Although Taiwan and South Korea differ in ways that prove to be important to the rise of their social change movements, they share a post-Second World War history of being former Japanese colonies that later became U.S. protégés while pursuing industrialization and democratization. In this way Taiwan and South Korea make an interesting “matched pair” in which Liu examines how structural factors in each country interacted with movement characteristics to bring about progressive social change.
Liu’s description of how power was used in each movement is especially useful. Arguing that each movement took advantage of a relative lack of structural constraint in its first, or early-riser, movement, Liu shows how power was used to the advantage of the second, or latecomer, movement in each country. Power can come from the structural position of a constituency or from ideas and ideology that large numbers of people come to accept. Labor movements draw on the power of workers to withhold their labor, threatening capitalist profit margins. Environmental movements cannot threaten to withdraw labor, so instead they draw on the power of a green ideology that leads the population to demand, in the cases of Taiwan and South Korea, that companies decrease the amount of pollution they produce. Labor movements seek to maximize leverage power. Environmental movements seek to optimize ideological power.
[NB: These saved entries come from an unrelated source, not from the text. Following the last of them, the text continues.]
Calculated properties

Q: What does harmonic transition-state theory on RPBE//rev-vdW-DF2 give for the reaction N2H4* → 2 NH2* on Ru(0001) precovered with 1.3 (EtCp) per nm² (surface cell area 1.59 nm²) (remark: any barrier to entering the layer is left out)?
A: The log10 of the probability of reaction per impinging gas molecule at 300 °C, provided the layer does not block it is -3.4.

Q: What does harmonic transition-state theory on rev-vdW-DF2 give for N<sub>2</sub>H<sub>4</sub>* → 2 NH<sub>2</sub>* on NH-precovered Ir(111) (7.8 NH/nm²) (surface cell area 1.03 nm²) (remark: this method missed its lab check on clean surfaces' barriers; the barrier may be too high, as the path starts above the reactants' lowest state; the layer rearranges into a higher form than its reference, and a lower one may exist; any barrier to entering the layer is left out)?
A: The log10 of the probability of reaction per impinging gas molecule at 300 °C, provided the layer does not block it is -2.6.

Task: estimate the harmonic transition-state theory on RPBE//rev-vdW-DF2 result for the reaction Cu(hfac)2* → Cu(CF3C(O)CC(CF3)O)(hfac)* + H* on Al-terminated θ-CuAl2(001) precovered with 3.8 CH3 per nm² (1.83 nm² cell, hfac: hexafluoroacetylacetonate) (remark: the surface itself rearranges; the search may have missed a lower arrangement of the layer; may be too fast, as any rise to the separated fragments isn't counted).
Answer: log10 of the probability of reaction per impinging gas molecule at 300 °C, provided the layer does not block it -17.4

Q: What does harmonic transition-state theory on r2SCAN+rVV10//rev-vdW-DF2 give for the reaction Ni(CO)4* → Ni(CO)3* + CO* on Al/Ni-terminated NiAl(110) precovered with 6.4 CO per nm² (surface cell area 0.94 nm²) (remark: the same calculation in rev-vdW-DF2 missed its lab check on clean surfaces' barriers; any barrier to entering the layer is left out; may be too fast, as any rise to the separated fragments isn't counted)?
A: The log10 of the probability of reaction per impinging gas molecule at 300 °C, provided the layer does not block it is -3.6.

Q: What does harmonic transition-state theory on r2SCAN+rVV10//rev-vdW-DF2 give for HCOOH(a) → HCOO(a) + H(a) on the Mo(110) surface with a preadsorbed fluorine density of 7.1 atoms/nm² (surface cell area 1.12 nm²) (remark: the same calculation in rev-vdW-DF2 missed its lab check on clean surfaces' barriers; the layer rearranges into a higher form than its reference, and a lower one may exist; any barrier to entering the layer is left out; further bonds break past the saddle)?
A: The log10 of the probability of reaction per impinging gas molecule at 300 °C, provided the layer does not block it is 0.0.

Q: What does harmonic transition-state theory on r2SCAN+rVV10//rev-vdW-DF2 give for the reaction AlH3(N(CH3)3)* → AlH2(N(CH3)3)* + H* on Al/Sc-terminated Al3Sc(111) precovered with 6.9 Cl per nm² (surface cell area 1.16 nm²) (remark: the same calculation in rev-vdW-DF2 missed its lab check on clean surfaces' barriers; may be too fast, as any rise to the separated fragments isn't counted)?
A: The log10 of the probability of reaction per impinging gas molecule at 300 °C, provided the layer does not block it is 0.0.

Task: estimate the harmonic transition-state theory on r2SCAN+rVV10//rev-vdW-DF2 result for H<sub>2</sub>O* → OH* + H* on O-precovered, Si-terminated tetragonal MoSi<sub>2</sub>(112) (12.1 O/nm²) (surface cell area 1.24 nm²) (remark: the same calculation in rev-vdW-DF2 missed its lab check on clean surfaces' barriers; the layer has a lower arrangement that the search missed; the surface itself rearranges; may include a further rebuilding of the surface; any barrier to entering the layer is left out).
Answer: log10 of the probability of reaction per impinging gas molecule at 300 °C, provided the layer does not block it 0.0

Task: estimate the harmonic transition-state theory on RPBE//rev-vdW-DF2 result for I elimination from adsorbed cyclo[CH(SiI<sub>3</sub>)CHCHCHCH] to adsorbed cyclo[CH(SiI<sub>2</sub>)CHCHCHCH] plus adsorbed I on the Si-terminated TaSi<sub>2</sub>(10-12) surface.
Answer: log10 of the reactive uptake coefficient per gas-surface collision at T = 300 °C -19.9

Q: What does harmonic transition-state theory on r2SCAN+rVV10//rev-vdW-DF2 give for N<sub>2</sub>H<sub>4</sub>* → 2 NH<sub>2</sub>* on CH<sub>2</sub>CHCH<sub>2</sub>-precovered Rh(111) (2.0 CH<sub>2</sub>CHCH<sub>2</sub>/nm²) (surface cell area 1.01 nm²) (remark: the same calculation in rev-vdW-DF2 missed its lab check on clean surfaces' barriers; any barrier to entering the layer is left out; the slab's lower magnetic state isn't used)?
A: The log10 of the probability of reaction per impinging gas molecule at 300 °C, provided the layer does not block it is 0.0.

Q: What does harmonic transition-state theory on rev-vdW-DF2 give for the reaction H2O* → OH* + H* on Si-terminated CoSi2(111) precovered with 5.4 SiCl per nm² (surface cell area 1.12 nm²) (remark: this method missed its lab check on clean surfaces' barriers; any barrier to entering the layer is left out)?
A: The log10 of the probability of reaction per impinging gas molecule at 300 °C, provided the layer does not block it is -1.4.

Q: What does harmonic transition-state theory on r2SCAN+rVV10//rev-vdW-DF2 give for AlFI<sub>2</sub>* → AlFI* + I* on Al/Co-terminated CoAl(110) (remark: the same calculation in rev-vdW-DF2 missed its lab check on barriers; the slab's lower magnetic state isn't used)?
A: The log10 of the reactive uptake coefficient per gas-surface collision at T = 300 °C is 0.0.

Q: What does harmonic transition-state theory on r2SCAN+rVV10//rev-vdW-DF2 give for AlH<sub>2</sub>I* → AlHI* + H* on Al/Ir-terminated IrAl(110) (remark: the same calculation in rev-vdW-DF2 missed its lab check on barriers)?
A: The log10 of the reactive uptake coefficient per gas-surface collision at T = 300 °C is 0.0.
{"formula": "TlCs4IBr4", "sg": "No. 12", "xc": "DFT (PBE)", "calculated direct gap E_g^dir [eV]": 3.87}
{"formula": "antifluorite SnCa2", "xc": "HSE06 hybrid DFT", "calculated direct gap E_g^dir [eV]": 1.22, "expt.": "SnCa2 (Pnma): band gap 0.9 eV (298 K)"}
{"formula": "CuS2Cl6", "sg": "P-1", "xc": "r2SCAN+rVV10", "calculated direct gap E_g^dir [eV]": 0.88}
{"formula": "Sn2P2S6", "sg": "No. 9", "xc": "HSE06 hybrid DFT", "calculated direct gap E_g^dir [eV]": 2.98}
{"formula": "La2Si2O7", "sg": "No. 12", "xc": "HSE06 hybrid DFT", "calculated direct gap E_g^dir [eV]": 6.31}
{"formula": "Pb2GeSiO6", "sg": "No. 148", "xc": "HSE06 hybrid DFT", "calculated direct gap E_g^dir [eV]": 4.30}
{"formula": "monoclinic Cu2SiS3", "xc": "r2SCAN meta-GGA", "calculated direct gap E_g^dir [eV]": 1.61, "expt.": "band gap 2.56 eV (powder)"}
{"formula": "Hf4Zn3O9F4", "sg": "No. 146", "xc": "HSE06 hybrid DFT", "calculated direct gap E_g^dir [eV]": 5.40, "density [g cm⁻³]": 7.96, "formation energy with respect to competing phases [meV atom⁻¹]": 74}
{"formula": "Hf3Li2O7", "sg": "No. 2", "xc": "HSE06 hybrid DFT", "calculated direct gap E_g^dir [eV]": 5.98, "calculated band gap with SOC [eV]": 5.90, "density [g cm⁻³]": 7.74, "formation energy with respect to competing phases [meV atom⁻¹]": 104}
{"formula": "Ga5Na3O9", "sg": "No. 5", "xc": "r2SCAN meta-GGA", "calculated direct gap E_g^dir [eV]": 3.10}
{"formula": "TaTlO2I2", "sg": "No. 123", "xc": "HSE06 hybrid DFT", "calculated direct gap E_g^dir [eV]": 2.44}
{"formula": "LuBiB2O6", "sg": "No. 11", "xc": "HSE06 hybrid DFT", "calculated direct gap E_g^dir [eV]": 5.10}
{"formula": "Mn13Na10P12", "sg": "No. 25", "xc": "r2SCAN meta-GGA", "calculated direct gap E_g^dir [eV]": 0.50}
{"formula": "ScTeCl", "sg": "Pmmn", "xc": "HSE06 hybrid DFT", "calculated direct gap E_g^dir [eV]": 1.37}
{"formula": "ZrSrO3", "sg": "No. 127", "xc": "HSE06 hybrid DFT", "calculated direct gap E_g^dir [eV]": 5.06}
{"formula": "CdRb2O2", "sg": "No. 60", "xc": "HSE06 hybrid DFT", "calculated direct gap E_g^dir [eV]": 2.71}
{"formula": "Ta3Te2Cl5", "sg": "No. 2", "xc": "HSE06 hybrid DFT", "calculated direct gap E_g^dir [eV]": 0.47}
{"formula": "Ti2ScAgSe6", "sg": "No. 162", "xc": "HSE06 hybrid DFT", "calculated direct gap E_g^dir [eV]": 0.99}
{"formula": "SnLi8O6", "sg": "No. 148", "xc": "HSE06 hybrid DFT", "calculated direct gap E_g^dir [eV]": 5.96}
{"formula": "BiSrKF6", "sg": "No. 174", "xc": "HSE06 hybrid DFT", "calculated direct gap E_g^dir [eV]": 6.88, "density [g cm⁻³]": 5.56, "formation energy with respect to competing phases [meV atom⁻¹]": 16}
{"formula": "CuPt-ordered GaAlAs2", "sg": "R3m", "xc": "r2SCANh", "calculated direct gap E_g^dir [eV]": 1.85, "density [g cm⁻³]": 4.51, "formation energy with respect to competing phases [meV atom⁻¹]": 4}
{"formula": "ZrCu3LiSe4", "sg": "No. 215", "xc": "HSE06 hybrid DFT", "calculated direct gap E_g^dir [eV]": 2.89}
{"formula": "LiAlP2", "sg": "P-421m", "xc": "r2SCANh", "calculated direct gap E_g^dir [eV]": 2.29, "density [g cm⁻³]": 2.15, "formation energy with respect to competing phases [meV atom⁻¹]": 191}
{"formula": "FeKTe2", "sg": "No. 119", "xc": "HSE06 hybrid DFT", "calculated direct gap E_g^dir [eV]": 1.06}
{"formula": "Mn5O8(OH)2", "sg": "Cm", "xc": "PBE+U", "calculated direct gap E_g^dir [eV]": 0.29}
{"formula": "BiTlO2", "sg": "No. 11", "xc": "r2SCAN meta-GGA", "calculated direct gap E_g^dir [eV]": 2.48}
{"formula": "NiLaF7", "sg": "No. 4", "xc": "r2SCAN meta-GGA", "calculated direct gap E_g^dir [eV]": 2.20}
{"formula": "natisite-type TiLi2SiO5", "xc": "DFT (PBEsol)", "calculated direct gap E_g^dir [eV]": 3.70}
{"formula": "HoScO2Br2", "sg": "P2/c", "xc": "HSE06 hybrid DFT", "remark": "4f levels left out", "calculated direct gap E_g^dir [eV]": 4.56}
{"formula": "AgSiBO4", "sg": "R-3m", "xc": "HSE06 hybrid DFT", "calculated direct gap E_g^dir [eV]": 4.26}
{"formula": "Sr9P5N12", "sg": "C2/m", "xc": "HSE06 hybrid DFT", "calculated direct gap E_g^dir [eV]": 1.87, "density [g cm⁻³]": 4.53, "formation energy with respect to competing phases [meV atom⁻¹]": 29}
{"formula": "MgZn(CN2)2", "sg": "C2/m", "xc": "HSE06 hybrid DFT", "calculated direct gap E_g^dir [eV]": 4.41, "density [g cm⁻³]": 3.25}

DFT results

According to PBEsol+D3(BJ)+SOC, GaAsP2 in Cm has a theoretical band gap E$_{g}$ of 0.29 eV. At the DFT-PBEsol level, orthorhombic BaTiO$_{3}$ in Pmm2, #25 (biaxially strained by -1% in the (100) plane) shows a unit-cell edge length a of 3.916 Å, a length of lattice vector b of 3.982 Å and a c-axis lattice parameter of 4.003 Å. At the PBE+D3(BJ) level, the (110) facet of zinc-blende CdSe in F-43m, #216 (d$_{slab}$ = 12.9 Å) shows a theoretical lowest direct bandgap of 1.177 eV. Measurements on bulk CdSe (zincblende, F-43m) find a band gap of 1.7 eV (300 K). At the DFT-PBE level, the (010) surface of TaNbO5 in P21/m (9.6 Å film) shows a CBM depth below vacuum of 4.17 eV. At the DFT (r2SCAN) level, $\mathrm{Bi_{As}}$ (7-fold site) in orthorhombic ZrAs$_{2}$ in Pnma, #62 (substituted fraction x = 1/16) shows a near-Fermi-level density of states (DOS, window half-width ≈ 0.4 eV) of 0.178 states/eV per atom. According to PBE+D4, the (110) surface of Si2N2O in Cmc21 (18.8 Å film) has a theoretical lowest direct bandgap of 3.943 eV. According to DFT-PBEsol, the (100) facet of orthorhombic CoNiSi in Pnma, #62 (d$_{slab}$ = 9.8 Å) has a mean nearest-neighbour distance of 2.282 Å, a film thickness (nucleus to nucleus) of 9.008 Å and a minimum distance between any two atoms of 2.238 Å. At the WC level, Co2PtNiAl4 in Amm2 shows a magnetic moment of 0.17 μB/atom. According to DFT-PBEsol, cubic Co in Fm-3m, #225 has a near-Fermi-level density of states (DOS, window half-width ≈ 0.4 eV) of 1.148 states/eV per atom, a spin polarisation of the electronic states near the Fermi level of -60.95 % and a largest atomic spin magnetic moment of 1.612 Bohr magnetons. Measurements on Co (cubic close-packed (fcc), nanocrystalline, Fm-3m) find an ordered moment of 1.8 μB (film, 21.6 nm, for Co, 300 K, SQUID magnetometry). According to hybrid DFT (HSE06), hexagonal NaGeN in P6$_{3}$mc, #186 has a theoretical lowest direct bandgap of 2.774 eV. At the DFT (r2SCAN) level, a neutral Al vacancy defect in a sheet of AlCl3 (32 atoms per supercell) shows a total spin moment m$_{s}$ of the cell of 1 Bohr magnetons and a largest atomic spin magnetic moment of 0.399 Bohr magnetons. At the PBEsol+U level, the (100) surface of Sr2TiSnO6 in I4/m (8.4 Å film) (remark: doubtful: it includes the strain energy of another functional's geometry) shows a surface energy per unit area of 1.33 J/m^2. At the PBE+D4 level, I substituting for S (site 2 of 3) in Cd4Zn2S3Se3 in P3m1 (1 in 9) shows a theoretical maximum gap around the Fermi energy of 0.524 eV and a theoretical energy gap between occupied and unoccupied states of 0.000 eV. At the DFT (r2SCAN) level, a neutral Al vacancy in Nb3AlC2 in P63/mmc (48-atom cell, from the pure elements) shows a ΔE$_{f}$ of 3.25 eV. At the DFT (LDA) level, a 2D slab of rhombohedral CdCl$_{2}$ in R-3m, #166 (N = 4 layers) shows a CBM depth below vacuum of 4.85 eV. According to DFT-PBEsol, $\mathrm{Si_{Mg}}$ in hcp Mg (Si doping level: 4.17%) has a near-Fermi-level density of states (DOS, window half-width ≈ 0.4 eV) of 0.399 states/eV per atom. According to rSCAN, orthorhombic Cu$_{2}$WS$_{2}$Se$_{2}$ in Fmm2, #42 has a directionally averaged hole effective mass (harmonic mean) of 0.702 m₀. At the DFT-PBEsol level, the (11-20) facet of rhombohedral CaCdF$_{4}$ in R-3m, #166 (d$_{slab}$ = 7.6 Å) shows a theoretical band gap E$_{g}$ of 3.99 eV. At the DFT-PBEsol level, trigonal Ta$_{2}$NbC$_{3}$ in P-3m1, #164 shows a volume of 11.0 Å^3/atom. At the revPBE level, tetragonal Sr$_{3}$CuFe$_{2}$O$_{6}$ in P4/mmm, #123 shows a near-Fermi-level density of states (DOS, window half-width ≈ 0.4 eV) of 0.394 states/eV per atom, a spin polarisation of the electronic states near the Fermi level of -63.70 % and a largest atomic spin magnetic moment of 2.914 Bohr magnetons. At the r2SCAN+D3(BJ)-ATM level, rhombohedral ordered Mg$_{1.5}$Zn$_{0.5}$SnO$_{4}$ in R-3m, #166 shows a bulk modulus K of 165 GPa. At the DFT-PBEsol level, orthorhombic ordered In$_{0.5}$Ga$_{0.5}$As$_{0.875}$Sb$_{0.125}$ in Amm2, #38 shows a theoretical energy gap between occupied and unoccupied states of 0.000 eV. At the DFT-PBEsol level, the (010) facet of orthorhombic AgAlO$_{2}$ in Pna2$_{1}$, #33 (d$_{slab}$ = 3.4 Å) shows a VBM depth below vacuum of 6.16 eV. At the DFT-PBE level, Bi substituting for Si (next to 2 Ge and 2 Si) in Si3Ge in P-4m2 (1 in 24) (remark: doubtful: it includes the strain energy of another functional's geometry) shows a ΔE$_{sub}$ of 1.50 eV. At the DFT (r2SCAN) level, the (110) facet of ferroelectric NaNO$_{2}$ (d$_{slab}$ = 6.1 Å) shows a surface energy per unit area of 0.17 J/m^2. At the DFT-PBEsol level, the (100) facet of monoclinic ordered Sc$_{0.8}$In$_{0.2}$N in C2/m, #12 (d$_{slab}$ = 9.2 Å) shows a mean nearest-neighbour distance of 2.070 Å, a film thickness (nucleus to nucleus) of 7.897 Å and a minimum distance between any two atoms of 1.995 Å. At the DFT-PBE level, the (001) surface of rock-salt KCl in Fm-3m (12.5 Å film) (remark: doubtful: it includes the strain energy of another functional's geometry) shows a surface energy per unit area of 0.16 J/m^2. In experiments on it, the surface energy is 0.11 J/m² ((001) face, extrapolated to 0 K, cleavage or contact angle). According to DFT-PBEsol, $\mathrm{V_{B}}^{0}$ (site 3 of 4) in trigonal ordered W$_{0.5}$Mo$_{0.5}$B$_{2}$ in P-3m1, #164 (vs. pure elements, 48 atoms/cell) has a ΔE$_{f}$ of 2.83 eV. According to PET-MAD-S 1.6+D3(BJ) (machine-learned potential), a 2D slab of rhombohedral ordered GaTe$_{0.5}$Se$_{0.5}$ in R3m, #160 (1-layer-thick film) has a cleavage energy E$_{cl}$ of 0.29 J/m^2. According to DFT-PBEsol, the (001) facet of tetragonal Fe$_{2}$As in P4/nmm, #129 (d$_{slab}$ = 5.8 Å) has a near-Fermi-level density of states (DOS, window half-width ≈ 0.2 eV) of 0.732 states/eV per atom, a spin polarisation of the electronic states near the Fermi level of -20.51 % and a largest atomic spin magnetic moment of 2.379 Bohr magnetons. According to DFT-PBE, the (101) facet of tetragonal LaMn$_{2}$Si$_{2}$ in I4/mmm, #139 (d$_{slab}$ = 11.3 Å) has a mean nearest-neighbour distance of 2.503 Å, a film thickness (nucleus to nucleus) of 10.19 Å and a minimum distance between any two atoms of 2.322 Å. According to PBE+D3(BJ), a 2D slab of tetragonal SnCuO$_{2}$ in P4mm, #99 (1-layer-thick film) has a work function Φ of 5.09 eV.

But why did the environmental movement rise first in Taiwan, while the labor movement arose first in South Korea? It has to do with the patterns of social control and opportunities for consolidating power. In Taiwan, close monitoring of workers along with geographically scattered industrial centers stymied attempts to organize. However, this dispersion of people provided experience of industrial pollution across different strata of people, providing real-life experiences on which to build anti-pollution sentiments. Because South Korea organized its industrialization much more centrally, workers found it easier to organize but environmental problems were less well known to large segments of the population; and thus environmental problems and the consequent movements against them came to the fore later.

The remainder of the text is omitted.